General Dimensions (mm)

Dia 500 X 3270 mm length

Problem Description

The challenge the customer was facing

Problem Description – Plug Feeder Screw Hardfacing Failure Hardfacing Configuration The plug feeder screw is made of stainless steel, with the screw flight protected by three layers of chrome-based 431-G buffer material, followed by two layers of tungsten carbide on the flight outer diameter (OD). The front flight corner is also reinforced with a 431-G layer and tungsten carbide coating to improve wear resistance. Design Gap at Ribbon Back Face However, the ribbon back face is directly coated with tungsten carbide without a 431-G buffer layer. This creates poor bonding and low toughness at the interface, especially at sharp edges. Failure Mechanism Under high pressure, abrasion, and cyclic loading, stress concentrates at the sharp back face edge. Without a ductile buffer layer, the brittle tungsten carbide coating tends to crack and peel off.
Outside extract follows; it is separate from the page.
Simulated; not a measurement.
{"film": "amorphous In–Ga–Zn oxide (In:Ga:Zn = 1:1:4)", "defect": "one H in an oxygen vacancy", "method": "Plane-wave PAW DFT in VASP 6.6.1, with the potentials In_d, Ga_d_GW, Zn, O and H, at 450 eV, in a periodic amorphous cell of about 72 metal atoms, made self-consistent at the one k-point (¼, ¼, ¼). Each run begins with a rough one in PBEsol, which in a charged cell gives a BRMIX warning, as it starts from neutral atoms. Every run is a single point at a structure that r²SCAN relaxed in our DFT code, in a cell that a learned potential had quenched. A defect's structure is a minimum from a search about one site. It needn't be the lowest there, nor its charge the stable one. The cell has one defect for about 100 O, and a uniform background cancels any charge. Its O are matched to the perfect film's by the least movement, which also names any vacant site, and a distance from the defect is from the nearest of that site and its H. r²SCAN and LAK are meta-GGAs, and HSE06 is a screened hybrid. A quadrupole coupling, as NMR sees it, is C_Q = eQV_zz/h, where V_zz is the largest principal value in size of the electric field gradient at the nucleus, with the atoms at rest and no spin. η is that tensor's asymmetry, from 0 to 1, and near 1 the sign of C_Q means little. Q is 2.85783 for ²H, −25.58 for ¹⁷O, 772 for ¹¹⁵In, 107 for ⁷¹Ga and 122 for ⁶⁷Zn, in mb (Pyykkö, Mol. Phys. 116, 1328, 2018), the last good to 8%. The cores are frozen, so their polarisation is left out. The atoms described are any H, any hydroxyl's O, the nearest metal to any H on metal and, where electrons are trapped, the nearby metal or pair of metals whose spheres gain most s electrons in r²SCAN. Beside an H, those must also match the metals that hold the electrons in our DFT code. In a few per cent of traps, the second metal so chosen holds little of them. If that leaves no O or no metal, the most changed one is added, which is that within 4 Å whose 1s level the defect moves most, up or down. In, Ga and Zn count as bonded to O within 2.65, 2.35 and 2.5 Å, and to H within 2.45, 2.2 and 2.25, and H to O within 1.3.", "film's_making": "The film is modelled by 6 cubic, periodic and stoichiometric cells of 156 atoms, with no surface and no hydrogen of their own. A learned potential cooled each from a melt, at 10 K/ps from 1,900 to 700 K, at no pressure. 2 more of this film's cells were dropped for beginning to crystallise. r²SCAN relaxed the cells to zero pressure, though a cube keeps a shear stress of about 1 GPa, and aged them: it put a vacancy (neutral, and +2) or a proton at each O, or a hydride beside each metal atom, relaxed, undid that and relaxed again, and kept any form that was over 0.04 eV lower with no O–O or metal–metal bond. A wider search can still find lower ones. A sputtered or ALD film isn't made so, and its structure may differ.", "known_errors": "Against PySCF's r²SCAN with all electrons in 11 small molecules, the gradients at In, Ga and Zn were on average 10 to 12% too small with the usual potentials, and 2 to 4% with semicore ones, which free the next s and p shells. With either they were about 4% too small at O, and 3% too large at H. In four cells of amorphous InGaZnO₄, semicore potentials raised In's by 10%, Ga's by 9% and Zn's by 4%. No value here is corrected for that. In five defects' cells with the usual potentials, a cutoff of 600 eV or four k-points moved an element's in r²SCAN by under 1% on average. No larger cell was tried, and no second code has repeated a film.", "lab_check": "Against seven measured couplings of Zn, Ga and O in crystalline oxides and hydroxides, r²SCAN's median miss was 20%, which misses our bar of 15%, LAK's 20% and HSE06's 18%. r²SCAN's were 20 to 26% too small at three Ga, 43% at the one Zn, and up to 17% too large at three O. With semicore potentials, which we tried afterwards, its median miss was 18%. We found none at In or H, or in a film.", "series": "Quadrupole couplings: single H atoms in oxygen vacancies in amorphous In–Ga–Zn oxide (In:Ga:Zn = 1:1:4)", "cell": {"name": "cell 4, site 125", "atoms_with_no_defect": "In12 Ga12 Zn48 O84", "side_Å": 12.52, "film's_density_g/cm³": 5.7}, "charge": "+1", "hydrogen_is": "H on metal", "metals_about_the_vacant_site_in_the_perfect_film": "InZn3", "atoms_within_4_Å_of_the_defect_or_described_below,_by_their_numbers_in_this_cell,_xyz_in_Å": "the vacant site: -0.25 0.10 0.17; H 155: 0.00 0.00 0.00; Zn 65: -0.38 -1.63 0.18; Zn 44: -0.15 0.59 -1.66; In 5: 0.39 0.89 2.13; Zn 25: -2.49 1.24 0.47; O 105: -1.76 1.67 -1.26; O 94: 1.57 -2.20 0.49; O 131: 1.51 2.10 0.96; O 122: -1.55 1.62 2.13; O 93: -1.84 -1.93 -1.14; O 79: 0.43 -0.98 2.89; O 87: -0.15 -0.61 -3.14; O 120: 0.87 2.19 -2.25; Zn 69: 2.92 -1.37 -0.77; O 152: -1.05 -2.90 1.43; O 115: -3.84 -0.12 0.23; Ga 14: -1.13 -1.97 2.99; O 76: 3.39 0.42 -1.33; In 10: 1.24 3.56 -0.60; Ga 15: -3.61 -1.33 -1.05; O 95: -2.67 -1.04 3.12", "nuclei": [{"nucleus": "²H of atom 155", "is": "an H on metal", "neighbours_(and_how_many_O_each_metal_has)": "Zn at 1.69 Å (3 O), Zn at 1.77 Å (3 O), In at 2.34 Å (4 O); nearest O at 2.73 and 2.75 Å", "C_Q_MHz": {"r²SCAN": -0.04, "LAK": -0.041, "HSE06": -0.042}, "η": {"r²SCAN": 0.89, "LAK": 0.87, "HSE06": 0.87}}, {"nucleus": "¹⁷O of atom 105", "is": "the most changed O within 4 Å", "neighbours_(and_how_many_O_each_metal_has)": "Zn at 1.93 Å (4 O), Zn at 1.96 Å (4 O), Zn at 1.98 Å (3 O), Zn at 2.01 Å (4 O)", "from_the_defect_Å": 2.6, "in_the_perfect_film": "Zn at 1.92 Å (4 O), Zn at 1.96 Å (4 O), Zn at 1.97 Å (4 O), Zn at 2.03 Å (4 O)", "moved_from_there_Å": 0.13, "in_the_perfect_film_in_r²SCAN": {"C_Q_MHz": 1.59, "η": 0.41}, "C_Q_MHz": {"r²SCAN": 1.67, "LAK": 1.61, "HSE06": 1.73}, "η": {"r²SCAN": 0.23, "LAK": 0.23, "HSE06": 0.21}}, {"nucleus": "⁶⁷Zn of atom 65", "is": "the nearest metal to an H on metal", "neighbours": "O at 1.91, 1.99 and 2.06 Å; H at 1.69 Å; nearest metal Zn at 2.89 Å", "from_the_defect_Å": 1.69, "in_the_perfect_film": "O at 1.88, 1.89, 2.02 and 2.08 Å; nearest metal Ga at 2.89 Å", "moved_from_there_Å": 0.16, "in_the_perfect_film_in_r²SCAN": {"C_Q_MHz": 32.8, "η": 0.84}, "C_Q_MHz": {"r²SCAN": 35.2, "LAK": 35.9, "HSE06": 35.6}, "η": {"r²SCAN": 0.27, "LAK": 0.27, "HSE06": 0.3}}], "other_atoms_within_4_Å": {"columns": "the atom (and its neighbours), its distance from the defect in Å, C_Q in MHz in the perfect film in r²SCAN, the same here in r²SCAN, LAK and HSE06, and η here in r²SCAN", "rows": ["Zn 44 (3 O and 1 H, was 4 O) 1.77 21.0 -19.1 -19.3 -19.9 0.85", "In 5 (4 O and 1 H, was 5 O) 2.20 201 -241 -241 -254 0.75", "Zn 25 (4 O) 2.53 22.5 26.3 26.8 26.9 0.30", "O 94 (GaZn3) 2.74 -3.62 -3.15 -3.02 -3.21 0.32", "O 131 (In3Zn) 2.76 2.37 -2.85 -2.60 -3.05 0.82", "O 122 (InZn3) 2.80 1.26 -1.29 -1.18 -1.45 0.23", "O 93 (GaZn3) 2.90 -3.36 -3.22 -3.13 -3.34 0.20", "O 79 (InGaZn2) 3.00 -2.15 2.73 2.56 2.90 0.79", "O 87 (Zn3) 3.20 4.16 4.35 4.08 4.48 0.28", "O 120 (In2Zn2) 3.26 -2.05 -1.82 -1.70 -1.92 0.97", "Zn 69 (4 O) 3.31 -19.5 -18.4 -18.7 -19.2 0.82", "O 152 (GaZn2) 3.35 4.36 4.82 4.43 5.07 0.35", "O 115 (GaZn2) 3.59 4.85 -4.71 -4.41 -4.91 1.00", "Ga 14 (4 O) 3.60 -11.1 11.1 11.0 -11.7 0.98", "O 76 (In2GaZn) 3.67 -2.92 -3.00 -2.93 -3.05 0.43", "In 10 (6 O) 3.82 113 89 89 93 0.30", "Ga 15 (4 O) 3.85 -16.9 -16.9 -16.9 -17.7 0.66", "O 95 (GaZn2) 3.97 5.21 5.32 4.93 5.52 0.28"]}, "run_times": ["r²SCAN ground state, with core levels and field gradients, in VASP, 2 runs (156 atoms): 608 to 666 s each on 16 vCPUs (AMD EPYC).", "LAK ground state, with core levels and field gradients, in VASP (156 atoms): 637 s on 16 vCPUs (AMD EPYC).", "HSE06 ground state, with core levels and field gradients, in VASP (156 atoms): 2,531 s on 16 vCPUs (Intel Xeon)."]}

2.72}, {"member": "RhAl(110)", "note": "Its cell has 79 Å², with an electrode strained by up to 4%.", "r²SCAN+rVV10": 1.62, "PBEsol": 1.37, "LDA": 1.3, "RPBE": 1.44, "TASK": 1.97}, {"member": "Ru(0001)", "note": "Its cell has 79 Å², with an electrode strained by up to 6%.", "r²SCAN+rVV10": 2.14, "PBEsol": 1.86, "LDA": 1.79, "RPBE": 1.92, "TASK": 2.48}, {"member": "RuAl(110)", "note": "Its cell has 79 Å², with an electrode strained by up to 3%. The film is reconstructed at the face that the polarisation points towards, which can move a barrier by several tenths of an eV.", "r²SCAN+rVV10": 1.7, "PBEsol": 1.45, "LDA": 1.39, "RPBE": 1.51, "TASK": 2.05}, {"member": "Si-ended CoSi₂(001)", "note": "Its cell has 26 Å², with an electrode strained by up to 5%.", "r²SCAN+rVV10": 1.57, "PBEsol": 1.32, "LDA": 1.24, "RPBE": 1.39, "TASK": 1.9}, {"member": "Si-ended MoSi₂(001)", "note": "Its cell has 53 Å², with an electrode strained by up to 4%. The film is reconstructed at the face that the polarisation points towards, which can move a barrier by several tenths of an eV.", "r²SCAN+rVV10": 1.54, "PBEsol": 1.29, "LDA": 1.23, "RPBE": 1.36, "TASK": 1.86}, {"member": "Si-ended WSi₂(001)", "note": "Its cell has 53 Å², with an electrode strained by up to 4%. The film is reconstructed at the face that the polarisation points towards, which can move a barrier by several tenths of an eV.", "r²SCAN+rVV10": 1.53, "PBEsol": 1.28, "LDA": 1.22, "RPBE": 1.34, "TASK": 1.87}, {"member": "SrO-ended SrVO₃(001)", "note": "Its cell has 26 Å², with an electrode strained by up to 7%. It has doubts on spin.",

Operational Impact The detached carbide particles enter the refiner system and damage the refiner segments, leading to increased wear, reduced efficiency, and higher maintenance costs.

Previous Service Life

2y

Welding Alloys Solution

How WA solved the challenge

Recommended Solution – Ribbon Back Face Protection To prevent coating failure, the back face of the plug screw ribbon should be hardface with a martensitic hardfacing base layer to provide improved toughness and bonding strength. Alternatively, a single buffer layer of 431-G wire can be applied prior to tungsten carbide coating to enhance adhesion and reduce the risk of peeling, especially at sharp edges and high-stress

Product Category

Integra Services

Product Description

Chrome core 431-G

Technical Advantages

Technical Advantage – Improved Ribbon Back Face Protection The application of a martensitic hardfacing base material, or alternatively a single 431-G wire buffer layer, on the back face of the plug screw ribbon provides a significant technical advantage by enhancing coating adhesion and improving surface toughness. This modification reduces the risk of tungsten carbide peeling at high-stress and sharp-edge regions, thereby improving wear resistance and coating stability under severe operating conditions. As a result, it helps prevent carbide delamination, minimizes the risk of downstream contamination in the refiner system, and improves overall equipment reliability. This improvement also addresses previous customer complaints related to coating failure, eliminating the need for premature unit dismantling and reducing unplanned system downtime.

Service Life

2y